#ceph IRC Log


IRC Log for 2010-12-02

Timestamps are in GMT/BST.

[0:01] * ijuz (~ijuz@p4FFF6162.dip.t-dialin.net) has joined #ceph
[0:17] * ajnelson (~Adium@soenat3.cse.ucsc.edu) Quit (Quit: Leaving.)
[0:21] <johnl> hey, shouldn't the librados debian package provide a librados.so
[0:22] <johnl> as a symlink to librados.so.1.0.0 ?
[0:22] <sagewk> apparently that's the job of the -dev package. .so is only needed when building
[0:23] <johnl> ah right.
[0:23] <sagewk> or maybe ldconfig makes those? dunno, i'm not super familiar with how the shared library stuff works
[0:23] <johnl> that indeed does the job
[0:23] <johnl> however it works, installing the -dev package got it created
[0:24] <johnl> looks to be in the package itself, not ldconfig
[0:33] <johnl> right, got a launchpad ppa building ubuntu packages from the rc git branch
[0:33] <johnl> https://launchpad.net/~johnleach/+archive/ceph-rc
[0:34] <johnl> not quite automated because launchpad can't auto-pull from any branch but master
[0:34] <johnl> so I have to git pull and bzr push atm
[0:34] * ajnelson (~Adium@soenat3.cse.ucsc.edu) has joined #ceph
[0:34] <johnl> am running the rc packages now though on my cluster. looks good so far.

#### ASSIGNMENT
Decide whether each statement agrees with the #ceph IRC log, answering yes or no and quoting the words of the log that settle it.
1. According to sagewk, .so is needed only when building.
2. Launchpad can auto-pull from every branch.
3. The Launchpad PPA builds Ubuntu packages from the rc git branch.

#### RECORD SET
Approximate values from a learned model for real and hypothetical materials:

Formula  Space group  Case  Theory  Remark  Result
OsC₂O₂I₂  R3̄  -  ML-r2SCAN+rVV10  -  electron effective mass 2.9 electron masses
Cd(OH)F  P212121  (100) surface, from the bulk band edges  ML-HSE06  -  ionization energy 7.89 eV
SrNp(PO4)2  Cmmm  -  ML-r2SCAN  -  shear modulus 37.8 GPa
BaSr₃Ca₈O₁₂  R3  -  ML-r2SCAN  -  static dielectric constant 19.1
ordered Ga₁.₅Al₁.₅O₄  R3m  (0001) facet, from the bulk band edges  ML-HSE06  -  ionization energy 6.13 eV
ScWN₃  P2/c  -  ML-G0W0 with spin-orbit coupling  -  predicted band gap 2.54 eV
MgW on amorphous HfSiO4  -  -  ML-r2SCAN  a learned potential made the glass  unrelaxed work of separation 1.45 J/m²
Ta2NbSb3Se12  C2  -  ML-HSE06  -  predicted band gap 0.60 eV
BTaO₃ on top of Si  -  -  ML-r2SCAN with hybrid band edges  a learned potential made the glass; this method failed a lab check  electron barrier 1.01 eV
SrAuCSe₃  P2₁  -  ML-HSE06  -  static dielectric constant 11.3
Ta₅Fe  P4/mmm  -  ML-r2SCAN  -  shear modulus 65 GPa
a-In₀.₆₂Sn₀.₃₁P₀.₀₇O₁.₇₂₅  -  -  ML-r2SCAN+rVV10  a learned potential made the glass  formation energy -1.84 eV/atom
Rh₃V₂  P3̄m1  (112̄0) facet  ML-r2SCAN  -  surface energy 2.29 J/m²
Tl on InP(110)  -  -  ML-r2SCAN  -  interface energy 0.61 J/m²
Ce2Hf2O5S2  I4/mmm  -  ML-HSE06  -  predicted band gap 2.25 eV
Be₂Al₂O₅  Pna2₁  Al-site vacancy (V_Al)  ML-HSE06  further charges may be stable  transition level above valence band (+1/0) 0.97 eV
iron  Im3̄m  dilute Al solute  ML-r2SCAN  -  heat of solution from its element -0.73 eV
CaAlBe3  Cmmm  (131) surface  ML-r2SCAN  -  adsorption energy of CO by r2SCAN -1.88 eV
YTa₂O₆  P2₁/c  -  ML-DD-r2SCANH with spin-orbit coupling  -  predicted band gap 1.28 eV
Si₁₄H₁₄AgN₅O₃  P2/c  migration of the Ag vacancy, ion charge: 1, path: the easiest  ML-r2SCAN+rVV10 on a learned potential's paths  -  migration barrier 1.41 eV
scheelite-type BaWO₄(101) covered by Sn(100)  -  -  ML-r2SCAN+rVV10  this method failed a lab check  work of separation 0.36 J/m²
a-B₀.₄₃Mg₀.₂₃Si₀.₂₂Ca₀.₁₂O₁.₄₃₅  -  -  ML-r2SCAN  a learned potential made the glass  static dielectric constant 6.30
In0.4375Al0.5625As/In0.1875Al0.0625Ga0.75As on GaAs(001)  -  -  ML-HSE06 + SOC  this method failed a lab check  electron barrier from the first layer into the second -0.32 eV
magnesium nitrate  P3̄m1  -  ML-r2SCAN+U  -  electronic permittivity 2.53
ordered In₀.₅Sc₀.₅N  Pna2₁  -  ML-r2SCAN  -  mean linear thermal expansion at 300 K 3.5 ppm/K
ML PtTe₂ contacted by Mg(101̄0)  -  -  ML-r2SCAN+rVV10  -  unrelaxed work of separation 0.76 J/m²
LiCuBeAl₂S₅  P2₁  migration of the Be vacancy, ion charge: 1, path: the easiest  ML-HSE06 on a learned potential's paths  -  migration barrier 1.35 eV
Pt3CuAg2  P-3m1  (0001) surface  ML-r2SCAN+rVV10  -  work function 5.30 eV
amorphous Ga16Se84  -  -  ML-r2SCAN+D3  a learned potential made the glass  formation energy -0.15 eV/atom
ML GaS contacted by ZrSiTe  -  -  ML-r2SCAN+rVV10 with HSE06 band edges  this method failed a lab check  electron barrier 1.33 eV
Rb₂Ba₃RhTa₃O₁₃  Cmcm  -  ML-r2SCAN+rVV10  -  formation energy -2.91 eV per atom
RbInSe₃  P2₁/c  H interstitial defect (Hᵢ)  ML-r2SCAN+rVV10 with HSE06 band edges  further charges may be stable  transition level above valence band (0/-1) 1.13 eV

#### RESULT FOR THIS TASK
1. Yes: ".so is only needed when building"
2. No: "launchpad can't auto-pull from any branch but master"
3. Yes: "got a launchpad ppa building ubuntu packages from the rc git branch"